Monday, January 29, 2018
The Day of Reckoning for Cape Town
In the age of catastrophic climate change where storms are more violent and droughts more severe [see chart], Cape Town, South Africa faces "Day Zero". That is the day when the metropolis will shut off municipal water supplies. It will be the first major city to run out of water. The city's reservoirs are now at 26% of capacity; the taps will be turned off when they they reach 13.5%. At current rates of consumption, that will be a certainty by April 12th. About 60% of the city's residents are using in excess of 87 litres a day. The drought is the worst in a century; but the crisis is also exacerbated by the rapid growth of Cape Town without corresponding additions to water supply infrastructure. Desalination projects and new efforts to extract groundwater are still in the early stages. The city's reservoirs are resupplied by rain water. The city is implementing more restrictive water use regulations in an effort to stave off disaster.

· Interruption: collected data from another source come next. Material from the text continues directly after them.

All results below come from a machine-learned surrogate that estimates what the named method would give; none is a calculation or measurement. Some random noise has been added.

System: LaPO4 (001) coated with Ir (111), with 1.1e15 atoms/cm² of F at the boundary (remark: this method failed a lab check: a work of adhesion's change between two substrates); functional: surrogate r²SCAN+rVV10; work of separation after relaxation: 1.42 J/m².
As for the vanadium adatom directly beside a single Te atom replacing Se in monolayer MoSe2, the binding energy (neutral pair relative to its separate neutral parts, positive if bound) with surrogate HSE comes out at -0.43 eV.
Estimated interfacial work of separation (both surfaces relaxed, impurity retained by the one that binds it more strongly) for the Tl (0001)/NbB (111) interface with C at an areal density of 13.4 nm^-2 (remark: not checked against measurements) (surrogate r²SCAN): 0.58 J/m².
Evaluating the pairing energy for neutral defects (positive if bound) for a zirconium–nitrogen defect pair (Zr_i–N_O) in beta-Ga2O3 (C2/m, No. 12) with surrogate HSE gives about 3.71 eV.
The surrogate r²SCAN+rVV10 result for the relaxed work of adhesion of a film of Bi (0001) on NiSi2 (110) with a sheet density of 1.4e15 Cl atoms per cm² at the interface (remark: this method has passed no lab check, and failed one on pairs that react) is 1.2 J/m².
System: the Al_i defect at the interface of Be5Au on Si (100) (remark: an idealized interface); functional: surrogate r²SCAN; segregation energy: -2.8 eV.
Checked the surrogate r²SCAN+rVV10 interfacial work of separation (both surfaces relaxed, impurity retained by the one that binds it more strongly) for the Ga (010)/WSi2 (101) stack with 2.5e14 atoms/cm² of Si between the layers (remark: this method has passed no lab check, and failed one on pairs that react) and got 1.97 J/m².
Surrogate r²SCAN predicts the relaxed work of separation for the Sc (0001)/W2C (111) stack with 8.8 atoms of Al per square nanometre between the layers (remark: not checked against measurements) to be 3.32 J/m².
Within surrogate HSE, the trap binding energy (last interstitial only, all species neutral, positive if trapped) for the Ag_i defect bound to a vacancy whose nearest neighbours include three Zn in diamond cubic Si (Fd-3m) comes to 3.2 eV.
With exchange and correlation described by surrogate HSE, the binding energy (positive if they attract) (between neutral defects) for the Bi-B pair (Bi_O–B_i) in θ-alumina (#12) is 3.5 eV.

It is also planning for transportation of drinking water to collection points for residents where they will have to queue daily to meet their limit of 6.6 gallons per day of water. Queues are already forming at natural springs around the city as residents seek
to minimize mains usage and build up emergency supplies. That is the amount the World Health Organization says is the minimum necessary to support humans in an emergency. But it will simply not be enough without extreme rationing; current planning calls for a total city consumption of 450 million litres per day.